The Dominican Republic is the site of the first permanent European settlement in the Americas, and became the first point of colonization in the Western Hemisphere by explorers from Europe. Present-day Dominican Republic has the first cathedral, university, road, and fortress of the Americas, and Santo Domingo was the first city founded there. Santo Domingo was also the first capital in the Americas
Taínos
Christopher Columbus explored Hispaniola during his first voyage to America in 1492. The inhabitants whom Columbus encountered on his arrival in Hispaniola were Arawak-speaking Taíno people who had previously settled there.

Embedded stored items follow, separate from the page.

Computed values

When Rb<sub>2</sub>TlGaSe<sub>6</sub> (Cm, No. 8) (lattice fixed to that of K<sub>2</sub>TlGaSe<sub>6</sub>) is calculated with r2SCAN (remark: without LO-TO splitting), the maximum zone-center phonon frequency (no LO-TO splitting) is 207 cm^-1.
We ran PBEsol on BaSrMgB<sub>2</sub>S<sub>6</sub> (Cm, No. 8) (+2% biaxial (100) strain at constant perpendicular cell length) (remark: without LO-TO splitting) and found that its maximum zone-center phonon frequency (no LO-TO splitting) is 846 cm^-1.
Computed values

We ran sX-LDA on the (100) AgTe₂Tl₃ surface (No. 14) (9.9 Å thick film) and found that its electron affinity χ is 3.81 eV. We ran HISS on the (100) surface of Cu2MnSiS4 (I-42m) (5.3 Å film) and found that its electron affinity χ is 3.02 eV. When the (112̄0) KScSe₂ surface (No. 160) (17.7 Å thick film) is calculated with HSE12s, the electron affinity χ is 2.37 eV. When a (100)-oriented film of F₃HMgRb₂ (t_film ≈ 10 Å, surface ∥ parent {100}_tet) is calculated with SOGGA, the electron affinity χ is 0.81 eV. We ran rVV10 on a sheet of Pt2Se3Te (C2/m) (2 layers) and found that its electron affinity χ is 4.82 eV. We ran HSE06 on the (010) Bi₃S₆Sc surface (No. 11) (7.7 Å thick film) and found that its electron affinity χ is 4.02 eV. We ran HSE06 on the (100) AsBaFMg surface (No. 129) (8.7 Å thick film) and found that its electron affinity χ is 2.16 eV. We ran HSE06 on the (112̄0) CsORb surface (No. 160) (6.2 Å thick film) and found that its electron affinity χ is 1.32 eV. We ran MS2 on a (0001)-oriented film of Ge₃N₄ (film thickness ~8 Å) and found that its electron affinity χ is 5.13 eV. We ran r²SCAN on a sheet of CaOBr (C2/m) (2 layers) and found that its electron affinity χ is 4.16 eV. We ran rVV10 on a sheet of Zr2SSe3 (Pmn21) (1 layer) and found that its electron affinity χ is 5.29 eV. When a (101̄0)-oriented film of AgCl₆Tl₂V (~12 Å thick, indexed on the ordered crystal's axes) is calculated with HSE06 (remark: doubtful), the electron affinity χ is 4.17 eV.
Simulation summary

Crystal  Space group  Theory  ħω_p [eV]  Square root of the mean-square Fermi velocity [×10⁵ m/s]  λ × ρ$_0$ [×10⁻¹⁶ Ω m²]  Lowest plasma frequency ω$_p$ [eV]  ω$_p$,max [eV]  Resistivity scaling figure of merit ρλ for the best axis [×10⁻¹⁶ Ω m²]
Sn$_2$Au$_8$Pd  Immm  r²SCAN  5.60  8.18  13.3  4.96  5.94  12.0
Ag$_3$Mg$_2$Y  P4/mmm  r²SCAN  6.22  8.47  11.5  5.74  6.44  10.6
SnZnAg$_2$Sr  Imm2  r²SCAN  4.88  8.37  18.1  4.37  5.25  15.8
Ti6Fe5Pt  Cmmm  r²SCAN  4.37  3.95  12.0  4.27  4.48  11.4
RhCo$_3$  P6$_3$/mmc  r²SCAN  5.60  4.51  8.57  5.36  6.03  5.99
Ba4Pd3Ag  Pmm2  r²SCAN  2.89  4.89  30.9  2.65  3.20  26.7
ThCr2Si2-type Co$_2$SrSi$_2$  -  r²SCAN  3.72  5.29  19.6  3.37  4.33  17.1
BiNi$_2$La$_5$  I4/mcm  r²SCAN  2.09  2.40  29.3  1.90  2.18  27.1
With r²SCAN+rVV10, we obtain for Ba2HfTe2S2(001) (I4/mmm) (outermost layer Te, subsurface Ba) a surface energy of 0.3 J/m2.
Calculations on Sc8RhPd2(001) (C2/m) (outermost layer Sc, subsurface ScPd) with r²SCAN yield a surface energy of 1.5 J/m2.
Calculations on SrRh2F11(112) (I4/mcm) (outermost layer F, subsurface 2 F, 2 F and Rh) with r²SCAN yield a surface energy of 0.2 J/m2.
With r²SCAN+rVV10, we obtain for Ag3BiTe4(001) (C2/m) (outermost layer half a layer of AgBi, subsurface Te) a surface energy of 0.5 J/m2.
Calculations on SrYAgSe3(001) (Cmcm) (outermost layer half a layer of SrAgSe, subsurface Se) with r²SCAN+rVV10 yield a surface energy of 0.7 J/m2.
Calculations on the (131) surface of SrPdSb2 (Cmcm) (ending in Pd over Sb) with r²SCAN+rVV10 yield a surface energy of 0.7 J/m2.
With r²SCAN, we obtain for MoSi2(100) (Pnma) (outermost layer Si, subsurface Si and 2 Mo) a surface energy of 2.5 J/m2.
Calculations on the (111) surface of CaCu3O4 (Pm-3n) (ending in half a plane of Ca over Cu3O4) with r²SCAN yield a surface energy of 1.3 J/m2.
With r²SCAN, we obtain for the (010) surface of Li2MgBr4 (Cmmm) (ending in half a plane of MgBr2 over Br) a surface energy of 0.2 J/m2.
With r²SCAN+rVV10, we obtain for LaZnSbS(10-11) (R-3m) (outermost layer Zn, subsurface Sb and S) a surface energy of 0.8 J/m2.
With r²SCAN, we obtain for the (001) surface of Sc2ZrN (Immm) (ending in Sc over ZrN) a surface energy of 1.4 J/m2.
Calculations on NASICON-type MnTi4(PO4)6(0001) (outermost layer Ti, subsurface 3 O) with r²SCAN+U yield a surface energy of 0.6 J/m2.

Computed values

1. Cu2CdSiS2TeSe in #1: DFT (LDA) (remark: doubtful: it includes the strain energy of another functional's geometry) mixing energy relative to Cu2CdSiS2Se2 and Cu2CdSiS2Te2 in the C2 structure 6.236 meV per atom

The Taíno lived in villages, headed by chiefs, and engaged principally in farming and fishing. By the mid-1500s the Taíno people had died out as a result of smallpox and brutal treatment by the Spanish settlers who tried to enslave them. Hispaniola became a springboard for Spanish conquest of the Caribbean mainland.
Creation of the Republic
Spain ceded the colony of Santo Domingo (the eastern two-thirds of Hispaniola) to France in 1795. In the 1790s slaves in Saint-Domingue (now Haiti) staged a revolt led by Toussaint Louverture. In 1801, Toussaint Louverture captured the former Spanish Colony of Santo Domingo (which became the Dominincan Republic). He then unified French and Spanish Haiti into Haiti (which is the old Arawak Indian name for Hispaniola. By 1808 after various degrees of instability Santo Domingo reverted to Spanish rule. Two years later in 1810 the French finally leave Santo Domingo.